■ **PASSAGE FOR REVIEW**
The indemnification and advancement of expenses provisions of this Article 12 shall not be exclusive of any other right that any person (and his or her heirs, executors, and administrators) may have or hereafter acquire under any statute, this Charter, the corporation’s Bylaws, resolution adopted by the shareholders, resolution adopted by the Board of Directors, agreement, or insurance, purchased by the corporation or otherwise, both as to action in his or her official capacity and as to action in another capacity. The corporation is hereby authorized to provide for indemnification and advancement of expenses through its Bylaws, resolution of shareholders, resolution of the Board of Directors, or agreement, in addition to that provided by this Charter.

 

13.                                  Special meetings of shareholders may be called at any time, but only by the Chairman of the Board of Directors, the Chief Executive Officer of the corporation, or upon a resolution by or affirmative vote of the Board of Directors, and not by the shareholders.

 

Notwithstanding any other provision of this Charter, the affirmative vote of holders of eighty percent (80%) of the voting power of the shares entitled to vote at an election of directors, voting together as a single class, shall be required to amend or repeal this Article 13 of this Charter, or to amend, alter, change or repeal, or to adopt any provisions of this Charter or of the corporation’s Bylaws in a manner that is inconsistent with the purpose and intent of this Article 13.

■ **WHAT YOU WILL DO**
a: Using the charter excerpt, answer each of these briefly:
(i) Which article contains the indemnification and advancement of expenses provisions?
(ii) When may special meetings of shareholders be called?
(iii) What percentage of the voting power of the shares entitled to vote at an election of directors is required to amend or repeal Article 13?
b: Does each statement below agree with the charter excerpt? Reply yes or no to each and quote the deciding words exactly.
(i) The corporation may provide for indemnification through its Bylaws.
(ii) Shareholders may call special meetings of shareholders.
(iii) In the vote required to amend Article 13, the holders vote together as a single class.

■ **EXTRACTED MATERIAL**
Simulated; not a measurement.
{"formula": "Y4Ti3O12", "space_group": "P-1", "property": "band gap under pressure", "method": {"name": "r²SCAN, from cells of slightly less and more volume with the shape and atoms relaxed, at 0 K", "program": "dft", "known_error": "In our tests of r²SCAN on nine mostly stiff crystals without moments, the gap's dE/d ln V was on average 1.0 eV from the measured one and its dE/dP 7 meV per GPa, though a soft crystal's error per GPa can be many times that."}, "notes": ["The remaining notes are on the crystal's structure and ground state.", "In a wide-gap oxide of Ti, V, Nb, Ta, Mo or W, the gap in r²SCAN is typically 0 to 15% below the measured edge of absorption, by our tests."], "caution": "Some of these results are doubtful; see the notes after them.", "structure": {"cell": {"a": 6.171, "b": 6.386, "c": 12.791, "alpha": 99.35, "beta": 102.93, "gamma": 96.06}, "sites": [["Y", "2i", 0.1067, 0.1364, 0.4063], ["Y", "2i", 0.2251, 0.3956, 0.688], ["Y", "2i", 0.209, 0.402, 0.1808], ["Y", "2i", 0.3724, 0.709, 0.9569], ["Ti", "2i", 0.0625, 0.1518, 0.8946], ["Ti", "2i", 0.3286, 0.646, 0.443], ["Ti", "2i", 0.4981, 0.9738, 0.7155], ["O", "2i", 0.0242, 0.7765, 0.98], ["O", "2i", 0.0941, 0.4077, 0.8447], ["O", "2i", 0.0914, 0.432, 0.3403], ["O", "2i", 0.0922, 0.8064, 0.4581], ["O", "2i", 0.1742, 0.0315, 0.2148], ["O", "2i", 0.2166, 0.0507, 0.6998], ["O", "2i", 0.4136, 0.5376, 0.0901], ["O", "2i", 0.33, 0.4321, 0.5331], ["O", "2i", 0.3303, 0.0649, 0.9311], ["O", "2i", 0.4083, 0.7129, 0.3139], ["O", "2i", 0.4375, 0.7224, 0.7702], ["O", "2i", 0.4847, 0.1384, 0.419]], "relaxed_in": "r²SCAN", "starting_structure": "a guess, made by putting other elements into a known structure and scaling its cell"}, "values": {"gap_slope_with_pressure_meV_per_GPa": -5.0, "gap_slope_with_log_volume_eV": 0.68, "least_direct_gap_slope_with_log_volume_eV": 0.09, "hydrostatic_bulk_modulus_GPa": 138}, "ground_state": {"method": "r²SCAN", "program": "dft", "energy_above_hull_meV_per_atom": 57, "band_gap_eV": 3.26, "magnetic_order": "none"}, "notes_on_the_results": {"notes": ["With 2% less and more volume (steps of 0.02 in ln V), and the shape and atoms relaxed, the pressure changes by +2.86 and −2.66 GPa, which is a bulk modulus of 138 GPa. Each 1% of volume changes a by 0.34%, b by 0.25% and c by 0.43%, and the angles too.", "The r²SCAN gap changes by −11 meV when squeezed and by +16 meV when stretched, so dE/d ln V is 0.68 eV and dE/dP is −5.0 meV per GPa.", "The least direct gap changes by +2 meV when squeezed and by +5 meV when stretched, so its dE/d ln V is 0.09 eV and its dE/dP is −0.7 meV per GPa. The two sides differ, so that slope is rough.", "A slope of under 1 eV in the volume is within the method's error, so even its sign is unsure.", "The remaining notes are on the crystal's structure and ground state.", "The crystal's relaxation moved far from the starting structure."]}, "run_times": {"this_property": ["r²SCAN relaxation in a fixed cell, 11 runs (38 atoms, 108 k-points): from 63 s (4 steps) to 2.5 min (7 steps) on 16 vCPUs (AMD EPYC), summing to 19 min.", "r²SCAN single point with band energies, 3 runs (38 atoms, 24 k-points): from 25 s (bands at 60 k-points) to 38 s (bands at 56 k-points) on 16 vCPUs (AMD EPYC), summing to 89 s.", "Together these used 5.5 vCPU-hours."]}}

==

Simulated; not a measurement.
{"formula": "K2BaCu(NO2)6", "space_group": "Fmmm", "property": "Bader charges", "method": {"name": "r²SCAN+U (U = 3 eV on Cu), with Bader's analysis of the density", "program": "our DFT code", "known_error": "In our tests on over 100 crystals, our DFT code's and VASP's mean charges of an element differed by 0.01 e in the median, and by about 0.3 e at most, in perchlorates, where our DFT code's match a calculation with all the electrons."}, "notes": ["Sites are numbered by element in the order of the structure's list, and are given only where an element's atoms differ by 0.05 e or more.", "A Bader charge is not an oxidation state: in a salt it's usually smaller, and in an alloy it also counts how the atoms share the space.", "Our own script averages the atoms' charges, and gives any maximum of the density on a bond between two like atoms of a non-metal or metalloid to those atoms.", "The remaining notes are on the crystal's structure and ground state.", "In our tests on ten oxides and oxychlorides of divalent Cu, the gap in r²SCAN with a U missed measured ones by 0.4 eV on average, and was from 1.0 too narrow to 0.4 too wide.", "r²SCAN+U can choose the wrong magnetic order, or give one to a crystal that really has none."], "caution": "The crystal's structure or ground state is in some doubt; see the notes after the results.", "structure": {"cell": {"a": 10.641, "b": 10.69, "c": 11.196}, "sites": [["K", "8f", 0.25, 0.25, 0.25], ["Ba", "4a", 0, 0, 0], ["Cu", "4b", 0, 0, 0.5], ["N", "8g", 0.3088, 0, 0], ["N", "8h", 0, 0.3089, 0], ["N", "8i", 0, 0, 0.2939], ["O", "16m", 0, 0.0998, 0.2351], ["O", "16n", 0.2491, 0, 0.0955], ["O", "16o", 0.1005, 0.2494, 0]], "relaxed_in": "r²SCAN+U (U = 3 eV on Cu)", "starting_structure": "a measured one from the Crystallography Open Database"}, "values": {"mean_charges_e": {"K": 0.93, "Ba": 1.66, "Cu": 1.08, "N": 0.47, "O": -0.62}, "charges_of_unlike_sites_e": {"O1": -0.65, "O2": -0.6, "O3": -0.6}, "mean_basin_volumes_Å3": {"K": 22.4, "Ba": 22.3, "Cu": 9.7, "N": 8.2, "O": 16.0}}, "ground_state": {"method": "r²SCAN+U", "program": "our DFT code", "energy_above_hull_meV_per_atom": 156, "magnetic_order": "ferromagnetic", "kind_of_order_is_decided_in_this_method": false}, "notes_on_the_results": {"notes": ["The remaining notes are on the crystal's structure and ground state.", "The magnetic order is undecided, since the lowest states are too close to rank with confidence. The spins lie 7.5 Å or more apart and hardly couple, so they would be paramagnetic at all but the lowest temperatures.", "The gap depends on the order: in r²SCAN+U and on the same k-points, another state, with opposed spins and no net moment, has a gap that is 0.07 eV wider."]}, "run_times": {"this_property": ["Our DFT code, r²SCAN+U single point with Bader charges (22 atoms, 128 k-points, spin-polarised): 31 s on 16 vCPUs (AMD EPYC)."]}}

...

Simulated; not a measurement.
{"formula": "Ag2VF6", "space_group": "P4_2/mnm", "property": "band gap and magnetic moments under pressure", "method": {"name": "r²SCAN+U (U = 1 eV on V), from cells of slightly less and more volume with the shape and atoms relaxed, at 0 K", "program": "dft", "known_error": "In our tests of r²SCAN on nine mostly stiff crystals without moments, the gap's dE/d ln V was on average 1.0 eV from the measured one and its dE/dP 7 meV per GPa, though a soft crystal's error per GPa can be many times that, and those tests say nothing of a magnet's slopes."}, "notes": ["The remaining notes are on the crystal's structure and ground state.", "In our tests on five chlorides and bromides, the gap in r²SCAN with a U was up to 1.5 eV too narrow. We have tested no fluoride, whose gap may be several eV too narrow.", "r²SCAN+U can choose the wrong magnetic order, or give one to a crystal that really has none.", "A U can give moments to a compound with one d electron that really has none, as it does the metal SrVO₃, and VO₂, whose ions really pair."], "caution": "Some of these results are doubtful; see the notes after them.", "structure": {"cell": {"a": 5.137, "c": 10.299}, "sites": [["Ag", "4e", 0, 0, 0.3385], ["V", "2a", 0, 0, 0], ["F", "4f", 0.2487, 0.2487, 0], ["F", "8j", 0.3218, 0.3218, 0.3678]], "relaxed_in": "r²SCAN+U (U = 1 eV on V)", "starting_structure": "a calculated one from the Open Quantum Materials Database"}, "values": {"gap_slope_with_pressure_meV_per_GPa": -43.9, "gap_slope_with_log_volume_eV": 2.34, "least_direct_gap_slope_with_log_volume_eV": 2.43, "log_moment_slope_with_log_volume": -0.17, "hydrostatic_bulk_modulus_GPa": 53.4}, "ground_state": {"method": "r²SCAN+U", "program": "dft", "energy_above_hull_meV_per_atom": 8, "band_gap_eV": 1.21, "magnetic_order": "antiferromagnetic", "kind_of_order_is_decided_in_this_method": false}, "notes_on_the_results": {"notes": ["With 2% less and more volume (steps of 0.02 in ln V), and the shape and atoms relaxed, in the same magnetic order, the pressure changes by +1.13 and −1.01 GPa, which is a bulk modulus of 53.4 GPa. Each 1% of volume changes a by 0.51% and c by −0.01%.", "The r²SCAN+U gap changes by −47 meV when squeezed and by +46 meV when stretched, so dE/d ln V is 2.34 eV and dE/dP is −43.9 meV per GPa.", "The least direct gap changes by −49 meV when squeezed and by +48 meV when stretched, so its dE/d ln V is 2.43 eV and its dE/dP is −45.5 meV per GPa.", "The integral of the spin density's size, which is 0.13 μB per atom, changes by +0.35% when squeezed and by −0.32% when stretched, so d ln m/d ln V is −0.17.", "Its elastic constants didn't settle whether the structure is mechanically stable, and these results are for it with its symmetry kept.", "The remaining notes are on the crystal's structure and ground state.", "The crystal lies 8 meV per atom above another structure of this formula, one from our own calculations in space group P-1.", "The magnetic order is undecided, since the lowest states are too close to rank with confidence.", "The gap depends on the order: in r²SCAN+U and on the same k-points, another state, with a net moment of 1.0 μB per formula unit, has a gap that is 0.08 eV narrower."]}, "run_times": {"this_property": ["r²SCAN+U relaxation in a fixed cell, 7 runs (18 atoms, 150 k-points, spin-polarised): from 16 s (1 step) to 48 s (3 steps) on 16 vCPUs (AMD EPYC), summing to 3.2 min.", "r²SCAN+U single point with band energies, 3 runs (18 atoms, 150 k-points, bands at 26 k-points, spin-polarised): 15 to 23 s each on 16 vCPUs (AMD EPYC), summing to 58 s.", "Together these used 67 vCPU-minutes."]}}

■ **RESPONSE LIST**
a:
(i) Article 12
(ii) At any time
(iii) Eighty percent (80%)

b:
(i) Yes: "The corporation is hereby authorized to provide for indemnification and advancement of expenses through its Bylaws"
(ii) No: "and not by the shareholders"
(iii) Yes: "voting together as a single class"